Fast Charge: In the Apple vs Samsung copycat dispute, we’re all winners


OPINION: Apple has criticised Samsung for apparently copying the iPhone, but at the end of the day it’s the customer who has come out on top.

There are two types of people in the world; those who admit to having copied other people’s homework, and those who lie about it.

Yes we’ve all done it, some more brazenly than others, and that sense of complicity is what held you back from ever grassing on a desperate classmate whose wandering eyes couldn’t help but take a cheeky mental snapshot of your answer to Question 2b.

However, this week in Technology High School, teacher’s pet Apple shot up its hand and accused Samsung of being a dirty little cheating scoundrel. No, not on this week’s end of term quiz, but a whole fifteen years ago when the iPhone was first released.

Speaking to the Wall Street Journal for a documentary about the launch of the original iPhone, Apple marketing executive Greg Joswiak said, “[Samsung] were annoying because, as you know, they ripped off our technology. They took the innovations that we had created and created a poor copy of it, and just put a bigger screen around it. So, yeah, we were none too pleased.”

However, whether Samsung meekly accepts the charge with pleading puppy dog eyes or swiftly points its own fingers across the classroom to implicate other copycat culprits, I’m frankly not too bothered. The leaps forward in smartphone technology that have been made in the fifteen years since the iPhone was first created have been to the enormous benefit of all consumers around the world, and both companies have been richly rewarded for the parts they have played in that process.

iOS 16 Apple

Samsung did indeed emerge on the market after the iPhone’s release with handsets that had many of the same qualities and bore a superficial resemblance. That’s what tends to happen when a company introduces a path-breaking product, and it’s a sign of the iPhone’s success that it essentially put all other phone designs on the road to obsolescence at a swipe. The world would not be a better place today if all other companies had been forced to stick with a feature phone design and condemned to languish in Apple’s shadow.

More importantly still, the product that Josniak described as a “poor copy” has flourished into an excellent smartphone range that can go toe-to-toe with any iPhone. Without the stiff competition between the two companies which is still going strong today, would either the Samsung Galaxy S22 Ultra or the iPhone 13 Pro Max be as exceptional as they are today?

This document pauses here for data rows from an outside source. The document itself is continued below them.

MgPtO3 in R-3, no. 148, temperature: 300, grain: 20 / Boltzmann equation in PET-MAD (on a structure that the potential relaxed and DFT didn't) / Tr(κ_L)/3 at 300 K (BTE, ML interatomic potential) 18.80 W/m·K / lattice thermal conductivity along the most conductive direction at 300 K from the Boltzmann transport equation with a machine-learned potential 21.70 W/m·K / lattice thermal conductivity along the least conductive direction at 300 K (BTE, machine-learned potential) 12.8 W/m·K / κ_L anisotropy (max/min) at 300 K from the phonon BTE with an ML potential 1.70 / isotropic average of κ_l at 300 K in the absence of isotopic disorder (MLFF-based Boltzmann transport calculation) 18.90 W/m·K / average phonon linewidth-to-frequency ratio at 300 K from the Boltzmann transport equation with a machine-learned interatomic potential 1.0 %
LaYS3 in Pnma, no. 62, temperature: 300 / Boltzmann equation in PET-MAD, on a structure that the potential relaxed and DFT didn't / Tr(κ_L)/3 at 300 K (BTE, ML interatomic potential) 2.81 W/m·K / lattice thermal conductivity along the most conductive direction at 300 K from the Boltzmann transport equation with a machine-learned potential 3.80 W/m·K / lattice thermal conductivity along the least conductive direction at 300 K (BTE, machine-learned potential) 2.10 W/m·K / κ_L anisotropy (max/min) at 300 K from the phonon BTE with an ML potential 1.81 / isotropic average of κ_l at 300 K in the absence of isotopic disorder (MLFF-based Boltzmann transport calculation) 2.82 W/m·K / average phonon linewidth-to-frequency ratio at 300 K from the Boltzmann transport equation with a machine-learned interatomic potential 1.8 %
HfSe3 in P21/m, no. 11, temperature: 300 / Boltzmann equation in PET-MAD, on a structure that the potential relaxed and DFT didn't / Tr(κ_L)/3 at 300 K (BTE, ML interatomic potential) 3.60 W/m·K / lattice thermal conductivity along the most conductive direction at 300 K from the Boltzmann transport equation with a machine-learned potential 7.13 W/m·K / lattice thermal conductivity along the least conductive direction at 300 K (BTE, machine-learned potential) 0.33 W/m·K / κ_L anisotropy (max/min) at 300 K from the phonon BTE with an ML potential 21.56 / isotropic average of κ_l at 300 K in the absence of isotopic disorder (MLFF-based Boltzmann transport calculation) 3.63 W/m·K / average phonon linewidth-to-frequency ratio at 300 K from the Boltzmann transport equation with a machine-learned interatomic potential 3.0 %
Na3InO2F2 in R-3m, no. 166, temperature: 300 / Boltzmann equation in PET-MAD (on a structure that the potential relaxed and DFT didn't) / Tr(κ_L)/3 at 300 K (BTE, ML interatomic potential) 7.70 W/m·K / lattice thermal conductivity along the most conductive direction at 300 K from the Boltzmann transport equation with a machine-learned potential 10.60 W/m·K / lattice thermal conductivity along the least conductive direction at 300 K (BTE, machine-learned potential) 1.80 W/m·K / κ_L anisotropy (max/min) at 300 K from the phonon BTE with an ML potential 5.96 / isotropic average of κ_l at 300 K in the absence of isotopic disorder (MLFF-based Boltzmann transport calculation) 7.70 W/m·K / average phonon linewidth-to-frequency ratio at 300 K from the Boltzmann transport equation with a machine-learned interatomic potential 2.4 %
RbAsO2 in Pbcm, no. 57, temperature: 300 / Boltzmann equation in PET-MAD, on a structure that the potential relaxed and DFT didn't / Tr(κ_L)/3 at 300 K (BTE, ML interatomic potential) 2.32 W/m·K / lattice thermal conductivity along the most conductive direction at 300 K from the Boltzmann transport equation with a machine-learned potential 4.73 W/m·K / lattice thermal conductivity along the least conductive direction at 300 K (BTE, machine-learned potential) 0.79 W/m·K / κ_L anisotropy (max/min) at 300 K from the phonon BTE with an ML potential 6.01 / isotropic average of κ_l at 300 K in the absence of isotopic disorder (MLFF-based Boltzmann transport calculation) 2.32 W/m·K / average phonon linewidth-to-frequency ratio at 300 K from the Boltzmann transport equation with a machine-learned interatomic potential 3.8 %
SrHgO2 in R-3m, temperature: 300 / Boltzmann equation in PET-MAD, on a structure that the potential relaxed and DFT didn't / Tr(κ_L)/3 at 300 K (BTE, ML interatomic potential) 12.53 W/m·K / lattice thermal conductivity along the most conductive direction at 300 K from the Boltzmann transport equation with a machine-learned potential 18.23 W/m·K / lattice thermal conductivity along the least conductive direction at 300 K (BTE, machine-learned potential) 9.67 W/m·K / κ_L anisotropy (max/min) at 300 K from the phonon BTE with an ML potential 1.89 / isotropic average of κ_l at 300 K in the absence of isotopic disorder (MLFF-based Boltzmann transport calculation) 12.64 W/m·K / average phonon linewidth-to-frequency ratio at 300 K from the Boltzmann transport equation with a machine-learned interatomic potential 2.0 %
CaZr2I4Br2 in P-3m1, no. 164, temperature: 300 / Boltzmann equation in PET-MAD, on a structure that the potential relaxed and DFT didn't / Tr(κ_L)/3 at 300 K (BTE, ML interatomic potential) 5.52 W/m·K / lattice thermal conductivity along the most conductive direction at 300 K from the Boltzmann transport equation with a machine-learned potential 8.15 W/m·K / lattice thermal conductivity along the least conductive direction at 300 K (BTE, machine-learned potential) 0.25 W/m·K / κ_L anisotropy (max/min) at 300 K from the phonon BTE with an ML potential 32.80 / isotropic average of κ_l at 300 K in the absence of isotopic disorder (MLFF-based Boltzmann transport calculation) 5.56 W/m·K / average phonon linewidth-to-frequency ratio at 300 K from the Boltzmann transport equation with a machine-learned interatomic potential 1.3 %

Computed values

Compound  Symmetry  Case  Theory  Remark  Result  measured
TiSn₂S₃Se₃  R3  atomically thin sheet, 2 monolayers  HSE06  doubtful  conduction band minimum below the vacuum level 5.87 eV  -
HfZrC2  P4/mmm  -  PBE  doubtful: it includes the strain energy of another functional's geometry  excess enthalpy over a mechanical mixture of Fm3̄m HfC and Fm3̄m ZrC 2.624 meV per atom  -
cubic boron antimonide  -  -  r2SCAN  -  calculated band-gap energy 0.86 eV  -
wurtzite gallium arsenide  P6₃mc  -  PBE  -  a-axis lattice constant 4.064 Å; lattice parameter c 6.699 Å  a = 3.989, c = 6.564 Å (powder)
GaAl₇N₈  Pmm2  neutral interstitial H (Hᵢ), 32 atoms per supercell  PBEsol  -  maximum atomic displacement in the host lattice 0.165 Å  -
Ti₂SnSi₃O₁₂  P1  -  PBEsol  -  excess enthalpy over a mechanical mixture of P2 TiSiO₄ and P2 SnSiO₄ -1.250 meV per atom  -
SnSi₂O₆  C2  Al incorporated on the Sn sublattice (Al_{Sn}), 1 out of 4  PBEsol  -  net spin magnetisation per cell 1 μB; largest atomic spin magnetic moment 0.135 μB  -
NiSi (nickel monosilicide)  -  (001) thin film, about 8 Å thick, with aluminum in place of the outermost silicon  PBE  -  DOS near EF (about ±0.2 eV) 0.375 states/eV per atom  -
hexagonal close-packed rhodium(101̄1)  -  8.2 Å thick layer  optB88-vdW  doubtful: it includes the strain energy of another functional's geometry  surface energy σ 2.35 J/m²  -
VNiSi  F4̄3m  -  PBE  -  minimum optical phonon frequency ω_min at the Γ point (imaginary modes negative) 268.9 cm-1  -
Ni2GeSi  Pmn21  (010) surface, 15.8 Å film  PBE  -  DOS near EF (about ±0.2 eV) 0.438 states/eV per atom  -
BaSr₂Zr₂SnO₉  Cmmm  -  PBEsol  -  formation enthalpy -3.19 eV per atom  -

{"compound": "V2CoNiIr2Al2", "space_group": "P-4m2", "method": "DFT (r2SCAN)", "ρ × λ (worst axis) [×10⁻¹⁶ Ω m²]": 22.8, "spin polarization of the current [%]": 32}
{"compound": "PdTiTe2", "space_group": "P21/c", "method": "r²SCAN+rVV10", "ρ × λ (worst axis) [×10⁻¹⁶ Ω m²]": 757}
{"compound": "ThTc4Ge2", "space_group": "Cmmm", "method": "DFT (r2SCAN)", "ρ × λ (worst axis) [×10⁻¹⁶ Ω m²]": 44.2}
{"compound": "LaY5In3", "space_group": "P63/mcm", "method": "DFT (r2SCAN)", "ρ × λ (worst axis) [×10⁻¹⁶ Ω m²]": 46.1, "spin polarization of the current [%]": 6}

First-principles data

Cs2MgPbSe2S2 (space group C2) by DD-RSH-CAM → calculated band gap E_g 3.05 eV
Cs2RbTlPd2S4 (space group Cm), +2.25% shear, axes [001] and [010] by GGA-PBEsol → lowest zone-centre optic mode frequency (negative when imaginary) 32.93 cm⁻¹
Ta2Sn (space group I4/mmm) by rSCAN (remark: doubtful: it includes the strain energy of another functional's geometry) → formation energy -0.04 eV/atom
Ge5SSe4 (space group C2/m) by PET-MAD-S 1.6 (machine-learned potential) → lowest zone-centre optic mode frequency (negative when imaginary) -117.3 cm⁻¹
AlYZn4 (space group P6/mmm) by MACE-MPA-0 (machine-learned potential) (remark: without LO-TO splitting) → highest phonon wavenumber at q = 0 (without LO–TO splitting) 201 cm⁻¹
Pb5Ge3Si2 (space group R3m) by r²SCAN → V/N 28.6 Å3/atom
Ir2CuZn4 (space group Cmmm) by GGA-PBEsol (remark: without LO-TO splitting) → highest phonon wavenumber at q = 0 (without LO–TO splitting) 263 cm⁻¹
NaAgAl2S4 (space group I-4), (001) plane strained biaxially by +2%, remaining dimensions unchanged by HSE → calculated direct band gap 3.673 eV, E_strain 6.518 meV per atom, avg. in-plane stress (+ = tension) 2.251 GPa
AlB4N5 (space group R3m), +0.5% biaxial strain parallel to (0001) by PET-OMat-S+D3(BJ) (machine-learned potential) → V/N 6.8 Å3/atom
Pd2In3 (space group P-3m1), uniaxial strain ε = -2.4% along [0001] by HSE → calculated band gap E_g 0.00 eV
In3Al2N4As (space group R3m), -1% biaxial strain parallel to (10-10) by HSE → V/N 15.4 Å3/atom
CsAgAsCl6 (space group C2), uniaxial strain ε = -0.5% along [001] by PET-OMAD-S (machine-learned potential) (remark: without LO-TO splitting) → highest phonon wavenumber at q = 0 (without LO–TO splitting) 274 cm⁻¹
Mo2SiGe3 (space group Cm) by LDA (remark: doubtful: the average over energy may be far from the value at the Fermi level itself, and can even change the other way) → N(E) within ~0.2 eV of E_F 0.185 states/eV per atom
RbMgH2F (space group P4/mmm), ε = +2.25% along [110], all other strain components zero by DD-RSH-CAM → calculated band gap E_g 5.40 eV
PbBr2 (space group P3m1) by rev-vdW-DF2 → calculated band gap E_g 2.41 eV; vs expt.: PbBr2 (Pnma): band gap 4.1 eV (8 K, two-photon excitation spectroscopy)
NiAuAg2 (space group R3m) by AM05 → N(E) within ~0.2 eV of E_F 0.689 states/eV per atom, average Fermi velocity 4.584 10⁵ m/s, spin polarisation near the Fermi level -39.16 %, maximum local spin moment 0.336 Bohr magnetons
Cr2GaC (space group C2/m) by r²SCAN (remark: doubtful) → highest Gamma-point phonon wavenumber of the calculated cell 647.2 cm⁻¹
Y2AsBi (space group P4/nmm) by LDA → N(E) within ~0.2 eV of E_F 0.251 states/eV per atom
Cs2CuAuO4 (space group Amm2) by MACE-MPA-0+D3(BJ) (machine-learned potential) (remark: doubtful: it relaxed to a cell whose proportions differ from the given one's by over 8%) → formation energy -1.02 eV/atom
Sc2InSe (space group R3m) by MACE-MPA-0 (machine-learned potential) → formation energy -0.95 eV/atom
Pb2Zn3S2Te3 (space group R3m) by PET-OMat-S (machine-learned potential) (remark: without LO-TO splitting) → highest phonon wavenumber at q = 0 (without LO–TO splitting) 276 cm⁻¹
BaAg2Sn2 (space group I4/mmm) by HSE → calculated band gap E_g 0.00 eV
beta-PbO2 (space group P42/mnm), +2.4% biaxial strain parallel to (100) by PET-OMAD-S (machine-learned potential) → V/N 14.4 Å3/atom; vs expt.: unstrained PbO2 (P42/mnm): volume 13.87 Å³/atom (diffraction)
AlB3Sb2As2 (space group Cm) by GGA-PBEsol → V/N 17.9 Å3/atom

* the sublimation 1/2 Ga2(tBu)4(CH5N2)2(s) → GaC9H23N2(g) (CH5N2 has SMILES CN[NH-]), molecular crystal, space group P21/c, 4 formula units per primitive cell: r2SCAN+rVV10//rev-vdW-DF2 (remark: the same calculation in rev-vdW-DF2 missed its lab check on differences between like compounds) static sublimation energy without vibrational contributions 163.9 kJ mol⁻¹, approximate solid-to-gas enthalpy change at 298 K (static energy change − 2RT) 159.0 kJ mol⁻¹
* solid Ti(C17H29)(C7H7) (C17H29 has SMILES CC(C)c1c[c-](C(C)C)c(C(C)C)c1C(C)C, C7H7 has SMILES C1=CC=C[CH-]C=C1), hypothetical molecular crystal built by substitution into the Zr analogue's structure, P21/c, 4 f.u. per primitive cell: r2SCAN-D4//rev-vdW-DF2 (remark: the same calculation in rev-vdW-DF2 missed its lab check on differences between like compounds) static sublimation energy without vibrational contributions 116.3 kJ mol⁻¹, approximate solid-to-gas enthalpy change at 298 K (static energy change − 2RT) 111.4 kJ mol⁻¹, D4 term of the sublimation energy excluding zero-point and thermal effects 80.2 kJ mol⁻¹
* solid W(C4H6)(C5H5)(allyl) (C4H6 has SMILES C=CC=C), molecular crystal, space group P21/c, 4 formula units per primitive cell, hypothetical packing copied from the Mo analogue: PBE0-D4//rev-vdW-DF2 (remark: the same calculation in rev-vdW-DF2 missed its lab check on differences between like compounds) static sublimation energy without vibrational contributions 87.9 kJ mol⁻¹, approximate solid-to-gas enthalpy change at 298 K (static energy change − 2RT) 82.9 kJ mol⁻¹, D4 term of the sublimation energy excluding zero-point and thermal effects 97.2 kJ mol⁻¹
* solid Ga(BH4)(Me)2, molecular solid, SG P212121, 4 f.u./primitive cell: PBE0-D4//rev-vdW-DF2 (remark: the same calculation in rev-vdW-DF2 missed its lab check on differences between like compounds) static sublimation energy without vibrational contributions 67.3 kJ mol⁻¹, ΔH_subl at T = 298 K 61.0 kJ mol⁻¹, D4 term of the sublimation energy excluding zero-point and thermal effects 57.1 kJ mol⁻¹
* solid-state Mo(C5H5)(CO)3H, molecular crystal, space group P21/c, Z = 4 in the primitive cell: rev-vdW-DF2 (remark: this method missed its lab check on differences between like compounds; this functional's sublimation energies depend on the pseudopotentials) static sublimation energy without vibrational contributions 85.8 kJ mol⁻¹, ΔH_subl at T = 298 K 80.4 kJ mol⁻¹, crystal dissociation energy into unrelaxed monomers 86.7 kJ mol⁻¹, monomer relaxation energy E(optimized) − E(crystal geometry) -0.9 kJ mol⁻¹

In fact, when it comes to the quality of its zoom camera or the inclusion of a handy stylus, it’s arguable that in some respects Samsung is leading the flagship field. Not only this, but the South Korean brand also has a worthy range of top-selling budget and mid-range devices, while Apple’s own mid-range offering, the iPhone SE 3, looks years behind the times. Maybe it’s actually time that Apple looked over the shoulder of some of its competitors.

While it’s perfectly understandable that Apple feels a little aggrieved not to have a monopoly on the touchscreen smartphone, the consumer tech device that revolutionised all of our daily lives, we as consumers can take a broader perspective and appreciate the benefits brought by both innovation and what we’ll loosely term as “inspiration”.

Rather than being annoyed, Greg Joswiak needs to be told the time-honoured dictum repeated by countless weary schoolteachers over the years who have neither the time nor inclination to perform the relevant forensic tests to establish who copied whom: “imitation is the sincerest form of flattery.”